ORIGINALLY PUBLISHED IN DE MODE OCT-NOV-DEC 2022 (Vol V, Issue XXVIII)
Article Published on: 2ND JAN 2023 | www.demodemagazine.com
WRITTEN BY "JEANNE LEA DELAHOUSIE", GUEST WRITER (FASHION) & PHOTOGRAPHED BY MICHAEL FOUST, PHOTO-JOURNALIST (DE MODE)
In grievances of the Queen’s passing, London Fashion Week took the time to postpone many of the runway and presentation showcases. All in Royal fashion; the designers still came together to honor and celebrate the life of Queen Elizabeth.

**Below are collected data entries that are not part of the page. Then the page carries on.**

Estimated by a model fitted to DFT

K(110) on Re-ended ReB2(0001) (rhenium diboride structure) by estimated r2SCAN+rVV10 (remark: this method has passed no lab check, and failed one on pairs that react) => work of separation W_sep 1.1 J m-2
beryllium oxide (11−20) (wurtzite type) covered by Pt3Sn(111) by estimated r2SCAN+rVV10 (remark: this method failed a lab check: a work of adhesion's change between two substrates) => work of separation W_sep 0.58 J m-2
P63/mmc C(0001) on I4/mmm Gd2BiO2(001) by estimated r2SCAN+rVV10 => work of separation W_sep 1.32 J m-2
tetragonal titanium trialuminide (112) grown on orthorhombic germanium selenide (001) by estimated r2SCAN+rVV10 (remark: this method failed a lab check: work of separation) => work of separation W_sep 1.11 J m-2
orthorhombic Pt2Ge3(100) grown on tetragonal TaNi2(001) by estimated r2SCAN+rVV10 => work of separation W_sep 3.7 J m-2
P63/mmc Pm(0001) on P63/mmc Sc2O2S(0001) by estimated r2SCAN+rVV10 (remark: this method failed a lab check: work of separation) => work of separation W_sep 1.97 J m-2
cubic SrMg(110) grown on trigonal praseodymium oxysulfide (0001) by estimated r2SCAN+rVV10 (remark: this method failed a lab check: work of separation) => work of separation W_sep 0.83 J m-2
cubic YZn(100) grown on rhombohedral PtCoO2(0001) by estimated r2SCAN+rVV10 => work of separation W_sep 6.1 J m-2
hexagonal erbium(0001) grown on tungsten(110) (Im-3m) by estimated r2SCAN+rVV10 => work of separation W_sep 3.72 J m-2
cubic Co2MnGa(111) grown on hexagonal niobium nitride (10-11) by estimated r2SCAN+rVV10 => work of separation W_sep 4.28 J m-2
Fm-3m Cu(110) on I4/mmm NbPd3(112) by estimated r2SCAN+rVV10 => work of separation W_sep 3.54 J m-2
Im-3m Fe(100) on Fd-3m YNi2(100) by estimated r2SCAN+rVV10 => work of separation W_sep 3.45 J m-2
Pm-3m VRh3(111) on Im-3m Fe(111) by estimated r2SCAN+rVV10 => work of separation W_sep 4.29 J m-2
orthorhombic dicobalt silicide (100) grown on hexagonal chromium aluminum carbide (0001) by estimated r2SCAN+rVV10 => work of separation W_sep 5.16 J m-2
hexagonal hafnium(10-10) grown on hexagonal tungsten mononitride (0001) by estimated r2SCAN+rVV10 => work of separation W_sep 5.97 J m-2
Zr-terminated strontium zirconate (101) (orthorhombic perovskite type) covered by nickel(111) by estimated r2SCAN+rVV10 (remark: this method failed a lab check: a work of adhesion's change between two substrates) => work of separation W_sep 1.6 J m-2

Estimated by a model fitted to DFT

With ML-estimated HSE06, we obtain for Fe occupying one Hf site in the first coordination shell of one La atom in place of a host Hf atom in monoclinic HfO2 (space group P21/c) a binding energy (Fermi level at mid-gap) of 0.09 eV.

Note: every value here is a machine-learned estimate of the named method's result; none was calculated or measured. Some random noise has been added.

The value we adopt for the ML-estimated HSE06 pair binding energy (energy cost of separating the pair) for neutral defects of the Na_La–B_i center in A-La2O3 is 6.7 eV.
Next is a defect pair of interstitial fluorine and a platinum atom occupying a cerium lattice site (Fᵢ–Pt_Ce) in ceria (ceric oxide) (No. 225), where ML-estimated HSE06 puts the pair binding energy for neutral defects (positive if bound) at 0.5 eV.
ML-estimated HSE06 puts the binding energy (positive if they attract) (between neutral defects) for a pair made of vanadium in an interstitial position and As incorporated on the C sublattice in 4H-CSi (P6<sub>3</sub>mc) at 0.3 eV.
For the Cl–Cu complex (Cl_P–Cu_i) in 3C-GaP, ML-estimated HSE06 gives the binding energy (positive if they attract) (between neutral defects) as 0.6 eV.
Our ML-estimated HSE06 estimate of the binding energy for neutral pair from neutral constituents (energy cost of separating the pair) for N on Te's site next to Pd on Zn's site in ZnTe (F-43m) is about 1.1 eV.
Using ML-estimated HSE06, we find that the association energy for neutral defects (positive means attraction) for a chlorine–arsenic defect pair (Cl(N)–As(N)) in h-BN (P6₃/mmc, no. 194) is 1.5 eV.
The table lists the ML-estimated HSE06 binding energy Eb (positive if bound) for neutral pair from neutral constituents for a carbon interstitial next to barium incorporated on the zirconium sublattice in monoclinic ZrO2 as 2.9 eV.
Within ML-estimated HSE06, the complex binding energy for neutral pair from neutral constituents (positive means attraction) for F incorporated on the O sublattice adjacent to Cu incorporated on the Ga sublattice in monoclinic gallium oxide comes to about 2.8 eV.
For a single Co adatom immediately neighbouring the Cl_Se substitutional defect in tungsten diselenide monolayer, the pair binding energy (energy of the isolated neutral defects minus that of the neutral pair) expected from ML-estimated HSE06 is about 1.86 eV.
Result for a complex of P on the N site and Br on the N site in alpha-gallium(III) nitride, ML-estimated HSE06 level, binding energy of the complex (neutral pair from neutral constituents, energy released on pairing): about 0.4 eV.
Entry for the Sc interstitial neighboring the Ni interstitial (Sc_i–Ni_i) in rutile TiO2 (#136): ML-estimated HSE06 pairing energy (neutral defects, > 0 is attractive) = about -0.3 eV.
Property: defect-defect binding energy; system: a defect pair in molybdenum diselenide monolayer with a single N atom replacing Se next to Sb at a site normally held by Se (remark: all defects neutral); ML-estimated HSE06 value: about 0.9 eV.
Result for Bi on Ga's site next to interstitial Ru in zinc-blende GaAs (F-43m), ML-estimated HSE06 level, complex binding energy (energy cost of separating the pair) for neutral defects: 0.7 eV.
ML-estimated HSE06 | Ni on Ga's site next to interstitial Fe in zinc-blende GaAs (F-43m) | Eb for neutral defects (> 0 is attractive) | 1.17 eV
Question: For N on O's site next to Sb on O's site in MgO (Fm-3m), what is the binding energy of the complex (energy cost of separating the pair) for neutral pair from neutral constituents in ML-estimated HSE06? Answer: 0.81 eV.
With ML-estimated HSE06, the pair binding energy (neutral pair from neutral constituents, positive means attraction) for a Sb–Pt defect pair (Sb(Ge)–Pt(Ge)) in rutile GeO2 (P4_2/mnm, no. 136) is 2.7 eV.
Estimated by a model fitted to DFT

According to ML-r2SCAN+rVV10, P6222 NbSi2(10-10) on Pm-3m ScAl3(110) has an ideal work of separation of 3.01 J/m².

The UK native, Christopher Kane held a moment of silence in honor of Her Majesty. Accompanied by his subversive collection, Kane draws out the excess and boils us down to the perfumed proxy of life and death. With his frank gestures to sexuality, the transparent clear vinyl body braces, and lace trimmed double-sided skirts, fabric that depicted the soft tissues of muscles onto the silhouette developed a sense of authority to each movement. Reconstructing femininity has always been a focal point in Kane’s collections; this time built by blunt muscle tissues and clear rib cages, which asks the question: “what really lies underneath?” Are we slicing the barrier of clothes as they go beyond the skin? The steady hand incision outlined the breast bone, cupping in soft foam green and light pink dewy silk remained obvious, resembling such a delicious pirouette cake that would be savored at high tea.
Gracing his true nature to one of the queen’s worldly displays. Kane is giving us a visual of what is inside, and how toilsome textures become capable. How his literal “body of work” is perceived and dissected. How the woman’s image is grappled between sexuality and sheath, the dexterity for both, and Kane’s nature to do the incomprehensible. Where the printed florals cyclically compromise in Kane's collections, formulate naturalist homages, mentioned in his note: “they are symbolic for life and death, celebrations and condolences”, through the use of juxtaposed materials. An honest disrupter in ‘arcane’ fashion, Christopher can take a casual message, as we have seen in previous collections like “More Joy”, and carefully composes his orchestra to a respected crescendo, tethered to the rhythm of time simultaneously knowing when to break boundaries creating new textures and reinstating old ones.